8.1 BABY WEIGHTS, PART I. The Child Health and Development Studies investigate a range of topics. One study considered all pregnancies between 1960 and 1967 among women in the Kaiser Foundation Health Plan in the San Francisco East Bay area. Here, we study the relationship between smoking and weight of the baby. The variable smoke is coded 1 if the mother is a smoker, and 0 if not. The summary table below shows the results of a linear regression model for predicting the average birth weight of babies, measured in ounces, based on the smoking status of the mother.

Var Estimate Std. Error t value Pr(>|t|)
(Intercept) 123.05 0.65 189.60 0.0000
smoke -8.94 1.03 -8.65 0.0000

The variability within the smokers and non-smokers are about equal and the distributions are symmetric.
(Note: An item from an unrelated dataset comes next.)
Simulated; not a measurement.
{"formula": "Ba6YCu3O11", "space_group": "Cm", "property": "altermagnetism and spin splitting", "method": {"name": "r²SCAN", "program": "dft", "known_error": "Its classing of a given order agreed with a second analysis for all 137 antiferromagnets in our tests, so it is as sure as the calculated order and structure."}, "notes": ["These values belong to the calculated collinear order, which may well not be the real one, and another order would have others.", "The remaining notes are on the crystal's structure and ground state.", "r²SCAN can choose the wrong magnetic order, or give one to a crystal that really has none."], "caution": "The crystal's structure or ground state is in some doubt; see the notes after the results.", "values": {"is_altermagnet": false, "largest_spin_moment_within_a_sphere_μB": 0.5}, "structure": {"cell": {"a": 22.136, "b": 4.038, "c": 8.074, "beta": 100.5}, "sites": [["Ba", "2a", 0, 0, 0], ["Ba", "2a", 0.0003, 0, 0.4938], ["Ba", "2a", 0.1802, 0, 0.087], ["Ba", "2a", 0.1797, 0, 0.5863], ["Ba", "2a", 0.8083, 0, 0.4003], ["Ba", "2a", 0.8084, 0, 0.9014], ["Y", "2a", 0.401, 0, 0.697], ["Cu", "2a", 0.3906, 0, 0.192], ["Cu", "2a", 0.5971, 0, 0.295], ["Cu", "2a", 0.5974, 0, 0.7957], ["O", "2a", 0.3002, 0, 0.1468], ["O", "2a", 0.2976, 0, 0.6456], ["O", "2a", 0.3989, 0, 0.4187], ["O", "2a", 0.3989, 0, 0.9736], ["O", "2a", 0.5132, 0, 0.2531], ["O", "2a", 0.5141, 0, 0.754], ["O", "2a", 0.5966, 0, 0.0457], ["O", "2a", 0.5962, 0, 0.5441], ["O", "2a", 0.684, 0, 0.8402], ["O", "2a", 0.6842, 0, 0.3372], ["O", "2a", 0.92, 0, 0.7071]], "relaxed_in": "r²SCAN", "starting_structure": "a calculated one from the Alexandria database"}, "ground_state": {"method": "r²SCAN", "program": "dft", "energy_above_hull_meV_per_atom": 47, "magnetic_order": "antiferromagnetic"}, "notes_on_the_results": {"notes": ["In the calculated order, spins are opposed in all of the Cu1–Cu1 pairs at 4.04 Å. An element's sites are numbered as they come in the structure. The real crystal's pattern can be another.", "It isn't an altermagnet, since a translation takes one spin's atoms to the other's, which makes the two spins' bands the same at every k-point. None of the orders that were searched is one.", "The remaining notes are on the crystal's structure and ground state.", "Without a U, the gap in r²SCAN of a compound with moments on an open d shell can be several times too narrow."]}}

With these conditions satisfied, it is reasonable to apply the model. (Note that we don’t need to check linearity since the predictor has only two levels.)

(a) Write the equation of the regression line.
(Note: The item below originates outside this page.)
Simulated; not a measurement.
{"formula": "Na2Cr2AsS6", "space_group": "C2/m", "property": "magnetic ground state among collinear orders", "method": {"name": "r²SCAN", "program": "dft", "known_error": "On insulators without a U in our tests, it told rightly whether a magnet has a net moment or is an antiferromagnet in 124 of 135, missed measured ordered moments by 0.4 μB on average, and gave an order to 9 of 22 that really have none. Its competing phases and elements may have used any of our builds. Put on one zero, their energies agreed within 0.13 meV per atom in nine of ten, but about one magnetic run in fifty ended in another state."}, "notes": ["The moments are spins alone, and a site's is that within a sphere whose radius is about 0.4 of its atom's shortest bond.", "A label such as S1 counts that element's sites, in the structure's order."], "caution": "Some of these results are doubtful; see the notes after them.", "values": {"magnetic_order": "ferromagnetic", "kind_of_order_is_decided_in_this_method": false, "net_moment_μB_per_formula_unit": 5.0, "magnetisation_T": 0.27, "site_moments_μB": {"Cr": 2.65, "As": -0.05, "S1": -0.12, "S2": -0.11}, "list_of_orders": [{"order": "parallel spins", "energy_meV_per_magnetic_atom": 0}, {"order": "spins opposed in none of the Cr–Cr pairs at 3.53 Å and half at 6.92 Å", "energy_meV_per_magnetic_atom": 0.2}, {"order": "spins opposed in none of the Cr–Cr pairs at 3.53 Å and all at 6.92 Å", "energy_meV_per_magnetic_atom": 0.5}, {"order": "spins opposed in all of the Cr–Cr pairs at 3.53 Å and all at 6.92 Å", "energy_meV_per_magnetic_atom": 124}]}, "structure": {"cell": {"a": 6.125, "b": 10.652, "c": 6.918, "beta": 106.73}, "sites": [["Na", "4g", 0, 0.1641, 0], ["Cr", "4h", 0, 0.3327, 0.5], ["As", "2c", 0, 0, 0.5], ["S", "4i", 0.2758, 0, 0.3022], ["S", "8j", 0.234, 0.1708, 0.6973]], "relaxed_in": "r²SCAN", "starting_structure": "a calculated one from the Alexandria database"}, "ground_state": {"method": "r²SCAN", "program": "dft", "energy_above_hull_meV_per_atom": 9}, "notes_on_the_results": {"notes": ["By their coarse meshes of k-points, the list's energies can be several meV off.", "The magnetic order is undecided, since the lowest states are too close to rank with confidence. One of them has opposed spins and no net moment, and the values are for another.", "This is the lowest state found from 14 collinear starts. The list's distances and energies, per Cr, are from rougher runs with fewer k-points, on the structure relaxed from parallel spins. With the full k-points, and relaxed only where that promised a gain, the best other state of short period (spins opposed in none of the pairs at 3.53 Å and all at 6.92 Å) lies 0.5 meV per Cr higher. An order that turns over less often, as with two layers up and two down, or unevenly, as with one spin in four, lies closer to parallel spins, at +0.3 meV per Cr with the full k-points, but isn't counted as the best other state. In the rougher runs, an opposed order at +0.5 meV per Cr has a gap in r²SCAN that is 0.12 eV wider than parallel spins'. The list leaves out further states, from +125 up.", "Without a U, the gap in r²SCAN of a compound with moments on an open d shell can be several times too narrow."]}}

Since we are only dealing with a linear regression model, and the y-intercept (123.05) and the slope (-8.94) are given, the equation can be written as below:

\(\hat{babyweight} = 123.05 - 8.94 \times smoke\)

(b) Interpret the slope in this context, and calculate the predicted birth weight of babies born to smoker and non-smoker mothers.

The variable smoke is a two-level categorical value (smoke = 1, not a smoker = 0), so our x-axis is simply a 0 and 1, with the y-values (weight in ounces) stacked up. The regression line is drawn from the y-intercept (123.05), across the two variables at the given slope (-8.94). Because of the negative slope, the line would have a downward trend from left to right.

In a regular scatterplot of values, the regression line is the rate of increase or decrease in predicted values for a given variable. Since there are only two variables here, the slope indicates the overall estimate for body weight of babies born to mothers who smoke vs. those who do not:

Mother Who Smokes: 123.05 - 8.94 x 1 = 114.11 Mother Who Does Not: 123.05 - 8.94 x 0 = 123.05

The model predicts babies born to mothers who smoke will weigh 8.94 ounces less, versus those born to mothers who do not.

(c) Is there a statistically significant relationship between the average birth weight and smoking?

Looking at the table, from the given regression output, the p-value for smoke is at, or close to zero (0). Thinking of it in terms of hypothesis testing:

\(H_{0}\): \(\beta_{1}\) = 0 (no difference in variable)
\(H_{A}\): \(\beta_{1}\) \(\neq\) 0 (there is a difference)

Since the p-value is so small, we would reject the null hypothesis and conclude that the data provide strong evidence that the slope (\(\beta_{1}\)) is not zero. Since we reject the null hypothesis we can also conclude that there is an association (statistically significant) between smoking and birth weights.